The long and the short of it
ACG has recently introduced its own aligned discontinuous material: DForm Deformable Composite System Technology. Rather than adapting textile technology like stretch-breaking, ACG starts with standard continuous-fiber 48-inch/1200-mm wide unidirectional prepreg tape. It selectively slits the material in a discrete pattern, with the slits at a 45° angle to the axis of the tape. Each slit or cut is approximately 50 mm/2 inches long, effectively creating a web of discontinuous fibers, says ACG’s technical marketing manager, Dr. John Nixon.
“The prepreg tape retains its overall integrity and fiber alignment, but the slits allow intraply movement,” says Nixon. “When the tape is layed up, the slits open slightly, allowing stretch and conformability while good strength is maintained.” The degree of conformability can be modified by changing the cut density and the fiber length between cuts; the latter can vary from 20 to 60 mm/0.79 to 2.4 inches.
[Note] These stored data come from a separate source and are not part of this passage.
First-principles data

(110) tetragonal MnFe2Co surface (space group P4mm), film thickness 7.9 Å by MACE-MPA-0 (machine-learned potential) → surface energy per unit area 2.33 J m⁻²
- Zn$_2$PdLa$_2$ (C2/m, monoclinic): HSE06 calculated bandgap 0.00 eV
- CuAgScSi (F$\bar{4}$3m, cubic): HSE06 calculated bandgap 0.00 eV
- Sn$_2$Pb$_2$HgTe$_5$ (Imm2, orthorhombic): HSE06 calculated bandgap 0.00 eV
- Sc$_3$As$_2$S (Immm, orthorhombic), -2% (100) biaxial strain: rSCAN calculated bandgap 0.00 eV
- ZnLaGe (P4/nmm, tetragonal): HISS calculated bandgap 0.00 eV
- ScRbTe$_2$ (R$\bar{3}$m, rhombohedral), uniaxial strain ε = -0.5% along [1$\bar{1}$00]: DD-RSH-CAM+SOC calculated bandgap 1.64 eV
- SnIrSe$_4$ (C2/m, monoclinic), -1.6% (100) biaxial strain: r2SCAN+D3(BJ) calculated bandgap 0.00 eV
- tungsten ditelluride (R3m, rhombohedral): evGW0@r2SCAN calculated bandgap 1.28 eV [measured: WTe2 (1T', 6-layer polytype): band gap = 0.06 eV (quantum spin Hall monolayer on bilayer graphene/6H-SiC, scanning tunneling spectroscopy)]
- CuAu-ordered copper indium telluride: HSE12s (remark: doubtful: the k-points may have missed a band edge, or a crossing of bands) calculated bandgap 0.92 eV [measured: CuInTe2 (I-42d): band gap = 0.95 eV]
- PtRbO$_6$Br (P312, trigonal): r2SCAN calculated bandgap 1.68 eV
- MoRuNb$_2$ (C2/m, monoclinic): HSE06 calculated bandgap 0.00 eV
- Ba5AsP7 (Cm), on the lattice of Ca5AsP7: GW (G₀W₀@r2SCAN) calculated bandgap 0.80 eV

Calculated properties

- LaAlB₂O₆ [R-3, no. 148]: DFT (LDA) calculated band gap 4.76 eV
- Nb₄AlSiN₂ [P-6m2, no. 187]: v2-sregTM calculated band gap 0.00 eV
- Hf2ZrN2 [R-3m]: DFT-HSE06 calculated band gap 0.00 eV
- VFe₄Pd [F-43m, no. 216]: DFT-PBEsol (remark: doubtful) calculated band gap 0.00 eV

Currently, DForm consists of four layers of slit tape (oriented 0°/90°/0°/90°)that form a single ply, with a total areal weight of about 800g. Other formats will be introduced as applications grow. The current market focus is tooling, reports Nixon, so the idea was to create an initial product similar in weight to prepreg tooling cloth — six DForm plies (or 24 prepreg tape plies) are typically enough for a standard tool. The benefits of using DForm for tool construction are many, he notes. Layup time is reduced 20 to 30 percent because the stack can be layed up quickly and doesn’t require debulk cycles. Tests show that the material stretches and conforms to the required shape in one autoclave cycle. Further, the directional nature of the material’s uni fibers helps maintain dimensional accuracy and performance predictability in the tool. A key point is that fabric print-through is eliminated, which is an issue with standard woven tooling cloth prepreg.
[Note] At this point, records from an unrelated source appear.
Calculated properties

Within ωB97M-V//ωB97X-D3(BJ), the gas-phase reaction TaCl5(AsH3)⁻ → TaCl5⁻ + AsH3 (remark: not checked against measurements; far from the other functionals) is found to have a fragmentation energy at 0 K of 0.32 eV. Within r²SCAN+rVV10, a short-circuited thin-film capacitor of (001)-oriented P4mm KNbO3 contacted by the SrO planes of two SrVO3(001) electrodes (17-cation-layer film, NbO2 termination, SrVO3 (cubic perovskite) strained to the film lattice, abrupt monodomain model) (remark: not checked against measurements) is found to have an electrode ε2 (lower principal value, matched to film, tensile +) of 3.9 % and a higher principal misfit strain in the electrode fitted to the film (+ tensile, − compressive) of 3.9 %. the third transition state in the aqueous cleavage of the Si-Si bond of SiHF2-SiH3 (a cluster model of silicon) by F⁻ (3 further explicit waters, etchant at 1 mol/L, associative path; at this point: Si-Si breaks) was studied in ωB97M-V/SMD//B3LYP-D4, where its Wiberg index of the scissile Si–Si bond to the leaving group equals 0.20, its IAO net charge q(Si) of the central atom equals 1.72 e and its q_IAO(leaving Si) equals -0.26 e. The reaction O-[C4H12NSi]* + MoO2Br2 → O-MoOBr2(O[C4H12NSi])* at a full inhibitor layer of bis(dimethylamino)dimethylsilane (bound by SiMe2(NMe2)2 + H* → SiC4H12N* + C2H7N; 1.8 per nm²), less one molecule per cell, on amorphous Al2O3 with 7.2 OH per 100 Å² of surface (in-plane cell area 1.11 nm²) was studied in rev-vdW-DF2//r²SCAN+rVV10 (remark: not checked against measurements; one patch of a glass that a learned potential made; other bonds change too; the slab has a lower form), where its ΔE_rxn (separated reactants → adsorbed products) equals -0.81 eV.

Si(111), with one H on each top Si atom, etch step (*Si)GeH(OH)2 → *SiH + Ge(OH)2(g) (Ge(OH)2 leaving), 1.15 nm² cell by transition-state theory on HSE06-D3(BJ)//r²SCAN+rVV10 (remark: r2SCAN+rVV10 missed its lab check on barriers) → log10 k for crossing the barrier at 25 °C (k in s⁻¹) -16.5, log10 k for crossing the barrier at 250 °C (k in s⁻¹) -3.9, log10 k for crossing the barrier at 600 °C (k in s⁻¹) 2.8
OH-terminated α-cristobalite SiO2(101), 4.9 single SiOH/nm², reaction O-GaMe2* + H2O + H2O → O-GaMe(OH)* + CH4 + H2O (co-reactant's ligand exchange; following O-H* + GaMe3 → O-GaMe2* + CH4; the grafted Ga is bonded to one O and one OH of the surface), slab model with a 1.63 nm² lateral cell by transition-state theory on r²SCAN+rVV10 (remark: this method missed its lab check on barriers) → log10 of the rate constant in s⁻¹ from the adsorbed state at 100 °C -1.5, log10 of the rate constant in s⁻¹ from the adsorbed state at 200 °C 1.5, log10 of the rate constant in s⁻¹ from the adsorbed state at 300 °C 3.4, log10 of the rate constant in s⁻¹ from the adsorbed state at 400 °C 4.8
otherwise adsorbate-free Si(001)-(2×1), reaction Cl* + H* → HCl(g) (recombinative desorption) at facing atoms of two dimer rows (Ge-Cl and Ge-H), slab model with a 2.36 nm² lateral cell by transition-state theory on rev-vdW-DF2//r²SCAN+rVV10 (remark: r2SCAN+rVV10 missed its lab check on barriers; a state with two lone dangling bonds may have a lower, spin-polarized form; the products lie above the transition state) → log10 k (k in s⁻¹) at 400 °C 6.3, log10 k (k in s⁻¹) at 600 °C 8.0, log10 k (k in s⁻¹) at 800 °C 9.0, log10 k (k in s⁻¹) at 1000 °C 9.7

Computed values

formula  space group  system  theory  remark  density of states within about 0.2 eV of the Fermi level [states/eV per atom]
HfMoSi2C4  P3m1  -1% biaxial strain in the (0001) plane  r2SCAN+SOC  doubtful: the average over energy may be far from the value at the Fermi level itself, and can even change the other way  0.363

WTi2SiC4 [P3m1] / r²SCAN+rVV10+SOC / density of electronic states g(E) within roughly 0.2 eV on either side of the Fermi level 0.279 states/eV per atom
Compound & Symmetry & Functional & Mean atomic volume [Å³ per atom] \\
\hline
ThCoBN & P4/nmm & r²SCAN & 12.4 \\
InGaSe2S & Cc & r²SCAN & 26.6 \\
Cd2 Na3 Pb2 Tb1 & Fmm2, #42 & r²SCAN & 26.0 \\
Ca2 Sr1 & I4/mmm, #139 & r²SCAN & 47.4 \\
Cl1 Ge1 Sb1 Te2 & R3m, #160 & r2SCAN+rVV10 & 30.0 \\
Br1 Cl3 & R$\bar{3}$, #148 & r2SCAN+rVV10 & 28.6 \\
In1 N1 Sc1 Zr1 & P$\bar{6}$m2, #187 & r²SCAN & 17.3 \\
Al1 Ir1 Li1 Zn1 & F$\bar{4}$3m, #216 & GGA-PBE & 13.8 \\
Crystal, Symmetry, Functional, Calculated band gap [eV]
tetragonal ordered LaSb₀.₈P₀.₂, I4/mmm, r²SCAN+rVV10, 0.0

DFT results

## BaPt2Cd2 (space group No. 139), at 3 GPa
HSE06 results
DOS within ~0.2 eV of E_F: 0.325 states/eV per atom

## ZrTiN2 (space group No. 164)
HSE06 results
DOS within ~0.2 eV of E_F: 0.267 states/eV per atom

Within RPBE+D3, a 2D form of InTe (R3m) (1 layer thick) is found to have an ionization potential of 5.38 eV.

Measurements on GaTe (C2/m) find an ionisation energy of 4.95 eV. A 2D form of hexagonal GaTe (2-layer slab) was studied in DFT (LDA), where its ionization potential equals 5.04 eV.

Within hybrid DFT (HSE06), the Ca2SeTe (11-20) surface (R-3m) (6.5 Å slab) is found to have an ionization potential of 4.49 eV.

A thin film exposing the (101) face of InRbTe2 (thickness ≈ 8 Å) was studied in TPSS, where its ionization potential equals 4.62 eV.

Tests performed in cooperation with the University of Nottingham (U.K.) have demonstrated how DForm, with drape and handling similar to a woven fabric prepreg, significantly reduces laminate wrinkling in parts that feature compound curves. Mechanical tests have shown some drop off in properties, as might be expected, when compared to continuous unidirectional prepreg. However, comparisons to woven fabric prepreg are closer. Nixon notes that the longer fiber-length format performs best: “Clearly this is a technology that lends itself to the production of high-stiffness components where high strength is not the prerequisite.” Additionally, DForm readily flows under pressure and can be used in matched-die compression molding, possibly for semi-automated processes in the automotive industry.
The material is currently undergoing sampling trials with customers, including Formula 1 race teams, for autoclave-cured composite tooling. Nixon believes the product is a clear choice over random short fiber or infusion methods for making tooling.
All of these materials have the potential for translating high-performance carbon fiber into more complex parts, with reduced touch labor costs and faster throughput. Concludes Pepin, “What we’re creating with these materials is greater manufacturability for composites.”